Private sector employers added 42,000 jobs last month, a modest rebound after two months of losses, according to the ADP report produced with the Stanford Digital Economy Lab.
“Private employers added jobs in October for the first time since July, but hiring was modest relative to what we reported earlier this year,” Dr. Nela Richardson, ADP’s chief economist, said.
“Meanwhile, pay growth has been largely flat for more than a year, indicating that shifts in supply and demand are balanced.”
Large firms drive job gains, small businesses struggle
The report showed that all job growth came from companies with more than 250 employees, which added 76,000 positions. In contrast, small businesses lost 34,000 jobs.
Small businesses, typically the main engine of job creation, continued to show weakness—a trend that remains a concern and has contributed to the slow pace of recovery.
Sector-wise, trade, transportation and utilities led with a gain of 47,000 jobs, while education and health services followed with 26,000. However, professional and business services, information, and manufacturing all posted losses, reflecting ongoing challenges in those areas.
Flat pay growth and Fed concerns
Year-over-year pay growth for job-stayers held steady at 4.5%, while job-changers saw a 6.7% increase. Despite these gains, the pace of pay growth has plateaued, echoing broader concerns about the labor market’s resilience.
Federal Reserve officials, who recently announced another 25-basis-point cut to the federal funds rate, have signaled that labor market health is now a primary focus, especially with inflation still running above target.

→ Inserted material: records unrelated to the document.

Simulation summary

compound & symmetry & case & theory & result & experiment \\
\hline
trichromium silicide & #223 & Ga replacing Si ($\mathrm{Ga_{Si}}$), 1 in 8 & DFT-PBEsol & average DOS within approximately ±0.4 eV of the Fermi level 0.674 states/eV per atom & - \\
B4 Ti1 Zr1 & #71 & - & DFT-PBE & mean separation ⟨d⟩ between zirconium and its 12 closest neighbors 2.478 Å & - \\
rutile-type iridium oxide (1 0 0) & - & 11.4 Å film & DFT-PBEsol & work function φ 6.20 eV & - \\
NiPt & R-3m & (10-10) surface, 3.9 Å film & DFT-PBE & surface energy γ 1.86 J m⁻² & - \\
Cd2HgSTe2 & P3m1 & Br substituting for Te (next to 1 Cd and 3 Hg), 1 in 8 & DFT-r2SCAN & lattice constant a 4.487 Å; c-axis length 11.12 Å; average of the 4 shortest interatomic distances from the doping site 2.998 Å; ΔV/V (per-atom volumes) 1.130 % & - \\
Pt1 Rh1 (1 1 0) & #123 & 9.6 Å film & revPBE & average DOS within approximately ±0.2 eV of the Fermi level 1.885 states/eV per atom & - \\
Cr1 Na1 Se2 (11-20) & #166 & 7.6 Å film & DFT-PBE & maximum site-projected spin moment 2.876 μ_B & - \\
Ge1 N4 Si1 Sn1 & #11 & - & MACE-MPA-0+D3(BJ) (machine-learned potential) & bulk modulus K 169 GPa & - \\
Ba2 Cu1 Hg1 O4 & #123 & Bi replacing Hg ($\mathrm{Bi_{Hg}}$), 1 in 4 & DFT (LDA) & lattice constant a 3.801 Å; c-axis length 9.371 Å; average of the 2 shortest interatomic distances from the doping site 2.066 Å; ΔV/V (per-atom volumes) -0.580 % & - \\
Nb1 Pt2 Si3 & #26 & Ti replacing Nb ($\mathrm{Ti_{Nb}}$), 1 in 4 & SevenNet-l3i5 (machine-learned potential) & substitution energy E$_{sub}$ -0.28 eV & - \\
Al1 B1 N2 (11-20) & #156 & 4.3 Å film & HSE06@PBE & calculated band-gap energy 3.19 eV & - \\
protactinium tetrabromide & #141 & - & PBEsol0 & maximum site-projected spin moment 0.940 μ_B & - \\
N4 Nb1 Zr3 & #139 & neutral Zr-site vacancy ($\mathrm{V_{Zr}}$) (site 3 of 3), 32-atom cell, from the pure elements & PET-OMat-S (machine-learned potential) & E$_{form}$ 2.77 eV & - \\
cubic perovskite potassium magnesium fluoride & - & neutral interstitial Li ($\mathrm{Li_{i}}$), 40-atom cell, from the pure elements & SevenNet-l3i5 (machine-learned potential) & E$_{form}$ 0.51 eV & - \\
wurtzite gallium antimonide (10-10) & - & 7.5 Å film & PBE+D3(BJ) & EA 3.99 eV & GaSb (zinc blende, F-43m): electron affinity = 4.06 eV \\
Nb1 P2 Ta1 & #44 & - & PET-OMat-S (machine-learned potential) & mean atomic volume 16.1 Å3/atom & - \\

Some Fed officials also expressed uncertainty about cutting rates in December, citing ongoing inflation, a slowing job market, and missing economic data from the government shutdown.
Layoffs and broader market anxiety
The ADP report’s relative optimism was tempered by ongoing layoffs at major corporations, as tracked by Challenger, Gray & Christmas, and a continued slump in job postings, according to Indeed.
The lack of official BLS data has left economists and policymakers relying on private sector reports and state-level jobless claims to gauge the true state of employment.
The October jobs data, while better than feared, underscored a market in flux—one where headline numbers mask deeper weaknesses, especially among small businesses.